Since being bought by Abu Dhabi’s Sheikh Mansour bin Zayed al-Nahyan in 2008, the club have been transformed from a mid-table English Premier League outfit to one of Europe’s richest.

City won the top-flight title in 2012, their first for more than 40 years, to emerge from the shadows of their illustrious neighbours Manchester United.

It came at a high cost though with the club spending 610 million pounds on transfers from 2008-13, according to their latest financial results, while the payroll rose 16 per cent last season to 233.1 million pounds.

“We are working towards breaking even this season,” chief executive Ferran Soriano told reporters at a conference in Dubai, adding that they aimed to be profitable within two campaigns.

City made a loss of 51.6 million pounds ($84.62 million) last season, down from a deficit of 98.7 million pounds in 2011-12.

New Financial Fair Play rules brought in by European soccer’s governing body UEFA cap headline losses at 45 million euros ($61.41 million) in the two seasons between 2011 and 2013, the first monitoring period.

Soriano said City’s deficits were within those limits. Clubs that do not comply could be excluded from the Champions League.

“There are a lot of reliefs that can be taken for investment in youth football and old investments,” explained Soriano.

REVENUE UP

He said revenue would top 400 million euros ($545.90 million) this season – turnover in 2012-13 was 271 million pounds – predicting it would make the club the fifth biggest behind Real Madrid, Barcelona, Bayern Munich and United.

TASK INSTRUCTIONS: According to the passage on the football club City's finances, how much did the club spend on transfers from 2008 to 2013?

GIVEN RECORDS:
{"compound": "monoclinic Ag₂PdV₂O₈", "space_group": "C2/m", "method": "ML-DFT-r2SCAN", "estimated band gap [eV]": 1.01}
{"compound": "a-ZrO₂ with an Ag₃Bi overlayer", "method": "ML-DFT-r2SCAN", "remark": "a learned potential made the glass; this method failed a lab check", "effective work function [eV]": 4.20}
{"compound": "monoclinic MnTl₃SnF₉", "space_group": "Cc", "method": "ML-DFT-HSE06", "estimated band gap [eV]": 4.27}
{"compound": "(ZnO)₀.₅₂(SnO₂)₀.₃₂₄(Ga₂O₃)₀.₁₀₄(Nb₂O₅)₀.₀₅₂ glass", "method": "ML-r²SCAN+rVV10", "remark": "a learned potential made the glass", "formation energy [eV/atom]": -1.87}
{"compound": "cubic Mg₃Mn₂Si₁₈", "space_group": "Fd3̄m", "system": "(110) slab", "method": "ML-DFT-r2SCAN", "surface energy [J/m2]": 1.17}
{"compound": "a-Al₂O₃ with a ReRu₃ overlayer", "method": "ML-DFT-r2SCAN", "remark": "a learned potential made the glass", "unrelaxed work of separation [J/m²]": 1.62}
{"compound": "La4Mn3O12", "space_group": "C2/m", "method": "ML-DFT-r2SCAN", "static dielectric constant": 31.3}
{"compound": "In0.6875Al0.3125As0.875P0.125/In0.4375Ga0.5625As on AlP(001)", "method": "ML-HSE06 + spin-orbit coupling", "remark": "this method failed a lab check", "electron barrier from the first layer into the second [eV]": -0.05}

RESULT OF THE EXERCISE: 610 million pounds